Analytical and Numerical Investigations of the Impact of Anisotropic Elastic Properties on Hydraulic Fracture Geometry

Abstract This study investigates the impact of transverse isotropic vertical (TIV) characteristics on fracture geometry, spacing, and stress shadow development in shales. Shales exhibit transverse isotropic characteristics due to their rich organic content and laminated depositional environments. The lamination planes are horizontal in shale formations having a symmetric axis vertical to the bedding plane. Neglecting the TIV nature of shale formations leads to erroneous in-situ stress estimates, resulting in inefficient fracture design and reduced recovery. The study employs analytical modeling and numerical simulations to analyze the effects of TIV medium properties. Analytical modeling shows that Young's modulus anisotropy significantly impacts fracture width, while Poisson's ratio has minimal influence. Stress anisotropy is also examined, revealing that high-stress anisotropy allows for closely spaced fractures, theoretically eliminating minimum spacing concerns. Numerical simulations confirm that higher anisotropic stiffness reduces fracture width in TIV formations, aligning well with analytical modeling results.

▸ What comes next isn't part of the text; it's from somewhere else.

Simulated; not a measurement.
{"film": "amorphous Hf₂Si₂O₅N₂", "gas": "NH₃", "bond": "Si–N", "reaction": "Si–N + NH₃ → Si–NH₂ + H–N", "method": "Plane-wave PAW DFT in VASP 6.6.1, at Γ, in fixed periodic cells with one molecule and no spin. The learned potential PET-MAD, with D3(BJ), proposed paths from each bond's roomiest sides, chose the bonds that DFT repeats, and chose the optimiser's steps. r²SCAN+rVV10 converged every minimum and saddle on its own forces at 400 eV, and relaxed down both sides of each saddle. Vibrations, and the energies that an outcome or a doubt quotes, are also at those settings. The other energies are single points at those structures, at 600 eV and with harder PAW datasets for most non-metals, in r²SCAN+rVV10, r²SCAN, rev-vdW-DF2 and PBE0-D3(BJ), of which the last three may prefer other structures. The top and the products were also tried as a triplet and with opposed spins, in r²SCAN+rVV10.", "cells": "The film is modelled by 6 periodic cells, with no surface, which were chosen from 12 for a low energy, a wide gap and few dangling bonds. First the learned potential PET-MAD-S 1.6 quenched them from the melt at about 70 K/ps, with springs to keep hot anions from pairing. r²SCAN, in an earlier build of our DFT code, then aged each by keeping whichever of over 100 local disturbances lowered it, and r²SCAN+rVV10 relaxed it to zero stress. This record uses 3 of them, with their atoms relaxed again in VASP.", "atoms_in_a_cell": {"Hf": 20, "N": 20, "O": 50, "Si": 20}, "check_against_measurements": "These reactions missed our check against the literature, which is thin, and covers only H₂O and H₂ at Si–O, Ge–O, Si–Si and Si–N. With zero-point energies, r²SCAN+rVV10's lowest energies of reaction were 0.5 to 1.6 eV under four measured enthalpies, in silica, a sodium silicate and amorphous silicon, with one sign right. That mean error of 1.1 eV, or 530% of their size, misses both our first mark of 35% and the looser 0.3 eV that replaced it. Looking afterwards, we found each measured value between our lowest and typical ones, so these quickly made cells' most strained bonds are probably weaker than those that such measurements see. Only two of three measured orders were right, as H₂ came out harder to free from silicon than from its nitride. Two barriers met their mark of 25% on average, which says little: H₂'s release from silicon was 36% too high, and SiO₂'s typical barrier for H₂O matched a value that a model only extrapolates from the growth of cracks.", "known_errors": "In 14 such reactions of small molecules, all four functionals put the top too low against CCSD(T), by 0.16 to 0.23 eV on average (12 to 18%). So their agreement doesn't bound the error, and a rate may be 10³ to 10⁴ times too high at 25 °C, though tunnelling would raise the true one. Their energies of reaction were 0.03 to 0.05 eV off (4 to 8%). At 21 bonds in films, none with In, Zn, Sn or Se, our second DFT code agreed in r²SCAN+rVV10 to about 0.01 eV (1 to 2%), as did a 2×2×2 mesh. The rest is by the learned potential. In a cell twice as wide, tops moved by 0.05 eV on average (3%) and products by 0.08 eV (13%), mostly down. The choice of random bonds leaves a typical value unsure by about 0.2 eV (11% of a top, and 27% of an energy of reaction), and a lowest value depends on these cells' few most strained bonds. The search is less sure in a film with a metal. In three of six such cases, twice the effort found a top or products 0.3 to 0.4 eV lower (about half the lowest values' mean size). It moved medians by up to 0.4 eV (45% of their mean size) for H₂O, and by up to 1.9 eV (160%) for HBr in Al₂O₃, so a large molecule's typical values in a dense film mean little.", "definitions": "The molecule H–Y splits across one of the film's bonds M–X, to give M–Y and X–H. Here M is Si, X is N, and Y is the molecule's N. In a silicate X may have no second Si, so that the reaction there cuts no bridge between two Si. Energies over the free gas include the strain of making room in a cell of fixed volume, which a surface would spare, and which can outweigh the bonds' own energies in a dense film or for a large molecule. The molecule reacts alone, inside the film. A second molecule, a surface, a charge or a radical can lower the barrier greatly. Other reactions, as where H goes to an atom that isn't bonded to M, weren't searched, and may be easier or end lower. These products too may lie lower once they have moved further apart. The top is the path's highest saddle, and the barrier counts from the lowest minimum found before it, which is usually the intact molecule near the bond or bound to M. Its way through the film to that minimum isn't included, and may be the slower step. The potential also proposed other forms of the molecule and of the products near the path's two ends, and the ways between those and the path weren't followed. The energy of reaction is that of the products' lowest form found. Where the film relaxed lower once the gas was taken away, energies count from that. Rates are for one bond, by harmonic transition-state theory, with no tunnelling or back reaction. Only the molecule, M, X and X's own H vibrate, none more softly than 60 cm⁻¹. A prefactor goes with the barrier as given, and so holds the zero-point term. The rate at 1 bar is the rate once there times the chance that a molecule is there, in equilibrium with an ideal gas, and free energies have each gas at 1 bar. The film needn't last at these temperatures.", "search": "The cells have 92 such bonds. The potential searched 24 at random, and 24 more whose tops or products were their cell's lowest in a quicker look at the rest. At the random ones it found a saddle at 17, products that didn't last at 4, other bonds reacting too or instead at 2 and the molecule splitting at another bond first at 1. Those counts aren't DFT's.", "summary_eV": {"the lowest top over the free gas": {"r²SCAN+rVV10": -0.18, "r²SCAN": 0.12, "rev-vdW-DF2": -0.01, "PBE0-D3(BJ)": -0.27, "note": "The path's stretches weren't all joined by saddles' own descents, so it may have a further hump."}, "the barrier at the bond with the lowest top": {"r²SCAN+rVV10": 0.41, "r²SCAN": 0.39, "rev-vdW-DF2": 0.38, "PBE0-D3(BJ)": 0.28, "note": "The path's stretches weren't all joined by saddles' own descents, so it may have a further hump."}, "the lowest energy of reaction": {"r²SCAN+rVV10": -1.48, "r²SCAN": -1.17, "rev-vdW-DF2": -1.19, "PBE0-D3(BJ)": -1.54}, "a typical top over the free gas": {"r²SCAN+rVV10": 2.12, "r²SCAN": 2.45, "rev-vdW-DF2": 2.1, "PBE0-D3(BJ)": 2.11, "note": "It's over 3 bonds. M and X stay bonded at 3 of them. A doubt at one of them: The path's own end is only 0.00 eV under its top, so the way on to the products' lowest form may pass higher."}, "a typical barrier": {"r²SCAN+rVV10": 3.11, "r²SCAN": 3.12, "rev-vdW-DF2": 2.96, "PBE0-D3(BJ)": 3.13, "note": "It's over 3 bonds. M and X stay bonded at 3 of them. A doubt at one of them: The path's own end is only 0.00 eV under its top, so the way on to the products' lowest form may pass higher."}, "a typical energy of reaction": {"r²SCAN+rVV10": 1.2, "r²SCAN": 1.53, "rev-vdW-DF2": 1.17, "PBE0-D3(BJ)": 1.18, "note": "It's over 3 bonds. M and X stay bonded at 3 of them."}}, "methods_agree_on": {"the sign of the lowest energy of reaction": true, "the sign of a typical energy of reaction": true, "the order of the bonds' tops": false, "the order of their energies of reaction": false}, "bonds": [{"cell": 2, "atoms_M_and_X": [97, 39], "chosen_for": "being typical", "outcome": "The path has one saddle. The molecule rests on another atom than M, and the barrier includes its move from there, where it may split more easily. The products' lowest form is 0.41 eV under the path's own end. M and X stay bonded in the products.", "over_the_free_gas_and_the_bare_film_eV": {"before the top": {"r²SCAN+rVV10": -1.62, "r²SCAN": -1.32, "rev-vdW-DF2": -1.48, "PBE0-D3(BJ)": -1.64}, "top": {"r²SCAN+rVV10": 2.22, "r²SCAN": 2.56, "rev-vdW-DF2": 2.08, "PBE0-D3(BJ)": 2.26}, "products": {"r²SCAN+rVV10": 1.38, "r²SCAN": 1.73, "rev-vdW-DF2": 1.2, "PBE0-D3(BJ)": 1.41}}, "barrier_eV": {"r²SCAN+rVV10": 3.84, "r²SCAN": 3.88, "rev-vdW-DF2": 3.56, "PBE0-D3(BJ)": 3.9}, "r²SCAN+rVV10": {"zero-point_energies_to_add_eV": {"before the top": 0.11, "top": 0.03, "products": 0.19}, "top's_imaginary_wavenumber_with_the_rest_of_the_film_held_per_cm": 574, "bare_film": {"M's_neighbours_Å": "O 1.63, O 1.68, N 1.69, N 1.72", "X's_neighbours_Å": "Si 1.69, Si 1.76, Si 1.79", "angles_at_X_from_M_degrees": [120, 151], "distances_Å": {"M–X": 1.69}, "Bader_charges": {"M": 3.16, "X": -2.32}, "gap_at_Γ_eV": {"r²SCAN+rVV10": 3.14, "PBE0-D3(BJ)": 4.85}}, "before the top": {"distances_Å": {"M–X": 1.69, "M–Y": 4.74, "Y–H": 1.02, "X–H": 5.03}, "Bader_charges": {"M": 3.16, "X": -2.33, "Y": -1.3, "H": 0.43}, "Y's_neighbours_Å": "H 1.02, H 1.02, H 1.03, Hf 2.39", "other_bonds_changed": {"made": {"Hf–N(Y)": 1}}, "gap_at_Γ_eV": {"r²SCAN+rVV10": 3.14, "PBE0-D3(BJ)": 4.86}}, "top": {"distances_Å": {"M–X": 1.8, "M–Y": 1.89, "Y–H": 1.54, "X–H": 1.14}, "Bader_charges": {"M": 3.13, "X": -2.14, "Y": -1.53, "H": 0.49}, "other_bonds_changed": {"made": {"Hf–O": 1}}, "gap_at_Γ_eV": {"r²SCAN+rVV10": 2.67, "PBE0-D3(BJ)": 4.39}}, "products": {"distances_Å": {"M–X": 1.82, "M–Y": 1.82, "Y–H": 2.72, "X–H": 1.02}, "Bader_charges": {"M": 3.17, "X": -2.02, "Y": -1.72, "H": 0.44}, "Y's_neighbours_Å": "H 1.02, H 1.03, Si 1.82, Si 1.95", "other_bonds_changed": {"made": {"Hf–O": 2, "Si–N(Y)": 1}, "parted": {"Hf–O": 1}}, "gap_at_Γ_eV": {"r²SCAN+rVV10": 3.18, "PBE0-D3(BJ)": 4.92}}, "atoms_about_M_at_the_top_Å": "Si(M) 0.00 0.00 0.00; O 0.76 1.36 -0.72; N 0.27 -1.20 -1.24; N(X) -1.09 -0.89 1.13; O 1.44 0.12 1.13; N(Y) -1.72 0.45 -0.65; H(H) -1.73 -0.84 0.19; H -2.28 1.07 -0.08; H -1.82 0.72 -1.62; Si 0.25 2.77 -0.02; Si 0.34 -0.54 -2.81; N -1.05 2.61 1.02; Si 0.41 -2.88 -0.73; Si -0.98 -2.54 1.75; O -0.97 0.32 -3.23; Si -2.54 -0.58 2.19; N -0.96 -3.39 0.24; O -1.95 0.70 3.00; O 0.28 -2.96 2.67; N -2.30 -2.18 2.79; N -4.11 -0.41 1.56; O -3.70 -3.06 0.07", "rates": {"25 °C": {"log10_prefactor_per_s": 13.5, "log10_rate_once_there_per_s": -51.4, "log10_rate_at_1_bar_per_s": -51.4, "its_range_over_the_methods": [-52.5, -46.7], "free_energy_of_reaction_eV": 2.05}, "400 °C": {"log10_prefactor_per_s": 12.7, "log10_rate_once_there_per_s": -16.0, "log10_rate_at_1_bar_per_s": -16.0, "its_range_over_the_methods":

Wide fracture spacing produces a uniform and symmetric geometry, while narrow spacing results in non-uniform and asymmetric growth, with some fractures failing to initiate. Fracture turning due to stress anisotropy was also investigated, and the fracture propagation results clearly demonstrated the starting of fracture turning between 1000 to 1500 psi stress anisotropy. Micro-seismic was used to validate and calibrate fracture geometry. Economic-based optimization determines the optimal fracture spacing.